Judging from the sales figures, players would seem to agree. Yet even more unusual than the startling sales figures are the reviews. Reviewers have called it "really fantastic," "masterful" and "brilliant." For Werner, who's worked as an artist in the game industry for nearly a decade, the opportunity to work on a title as creatively unique as Plants vs. Zombies seemed like a dream come true.
"I wanted [to be] on that game more than anything," he says. "Everything about it seemed awesome. It had zombies for one. (I am a huge zombie fan.) It just seemed so far out there that I had to be part of it. I knew it would be special."
Werner says the experience allowed him to not only stretch his legs in new areas, like animation, but to work as part of a creative team that was given the kind of freedom that most developers can only imagine.
"You really have a sense of ownership of the products you work on [at PopCap]," he says. "In past jobs, I was never given that chance, so it was all bottled up inside me. So when given the chance, I pretty much went all out."

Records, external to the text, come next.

[PBE] NiAl5 in C2/m, no. 12, -1.5% strain applied along the [100] axis: distance from aluminum to the furthest atom in its first coordination sphere = 2.969 angstrom, avg. transverse strain εT = 0.593 %
[PBEsol] AgAlAs2P2 in C2, no. 5, 1.5 GPa: distance from aluminum to the furthest atom in its first coordination sphere = 2.523 angstrom, relative change in volume ΔV/V0 = -2.558 %
[r2SCAN] In4AlP2Sb3 in Imm2, no. 44, +1% (001) biaxial strain: distance from aluminum to the furthest atom in its first coordination sphere = 2.674 angstrom, strain component in the direction normal to (001) = -1.099 %
[PBE] In3AlSb3As in Pmmm: distance from aluminum to the furthest atom in its first coordination sphere = 2.941 angstrom
[PBE] NaLiAl2O4 in Pc, no. 7, -1% (100) biaxial strain: distance from aluminum to the furthest atom in its first coordination sphere = 1.801 angstrom, strain component in the direction normal to (100) = 0.627 %
[r2SCAN] CoNiAl2 in P21, no. 4, 6 GPa: distance from aluminum to the furthest atom in its first coordination sphere = 2.841 angstrom, relative change in volume ΔV/V0 = -3.156 %
[PBEsol] GaAlO3 in Cm, +2.25% biaxial strain in the (001) plane: distance from aluminum to the furthest atom in its first coordination sphere = 2.037 angstrom, strain component in the direction normal to (001) = -1.212 %
[r2SCAN] BaZrAl8 in C2/m, no. 12, +2.4% strain applied along the [010] axis: distance from aluminum to the furthest atom in its first coordination sphere = 3.294 angstrom, avg. transverse strain εT = -0.729 %
[PBEsol] AlNbO4 (aluminium niobate) in Pnc2, no. 30: distance from aluminum to the furthest atom in its first coordination sphere = 2.002 angstrom
[PBE+D3(BJ)] AlB3N4 in Pmm2, at 8 GPa: distance from aluminum to the furthest atom in its first coordination sphere = 1.687 angstrom, relative change in volume ΔV/V0 = -13.12 %
[PBE] YAl3N4 in Cmmm, no. 65, +1.5% (001) biaxial strain: distance from aluminum to the furthest atom in its first coordination sphere = 2.188 angstrom, strain component in the direction normal to (001) = -0.659 %
[PBE] GaAl3PSbAs2 in Amm2, no. 38, +1.2% (001) biaxial strain: distance from aluminum to the furthest atom in its first coordination sphere = 2.637 angstrom, strain component in the direction normal to (001) = -1.127 %
[r²SCAN+D3(BJ)] AlNbAs2Cl2 in P2/m, no. 10, 2 GPa: distance from aluminum to the furthest atom in its first coordination sphere = 2.577 angstrom, relative change in volume ΔV/V0 = -5.083 %
[PBEsol] Ti3Co2Al2 in C2/m, no. 12, -1.5% (001) biaxial strain: distance from aluminum to the furthest atom in its first coordination sphere = 3.113 angstrom, strain component in the direction normal to (001) = 2.006 %
[r2SCAN] AlCu in P-1, no. 2, +1% strain applied along the [001] axis: distance from aluminum to the furthest atom in its first coordination sphere = 3.043 angstrom, avg. transverse strain εT = -0.245 %
[r2SCAN] ScAlO3 in C2/c, at 8 GPa: distance from aluminum to the furthest atom in its first coordination sphere = 1.864 angstrom, relative change in volume ΔV/V0 = -3.483 %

The design of Plants vs. Zombies, and its overall art direction are credited to George Fan, the mastermind developer behind Insaniquarium, who led the team that prototyped the game for PopCap (originally as an Insaniquarium sequel). PopCap shared some of Fan's original concept art with us from when the game was more Plants vs. Aliens than Zombies.
"I wanted to focus on defense elements," Fan told The Escapist in an exclusive 2009 interview, "and I thought, plants actually make really good towers because they're stationary, they don't move, and you can give them a lot of personality."
Speaking to Gamezebo, Fan says the dichotomy between plants and zombies tickles just the rights spot: "The existence of zombies prevents it from being to sugary ... they're goofy, cartoony zombies so it's all good."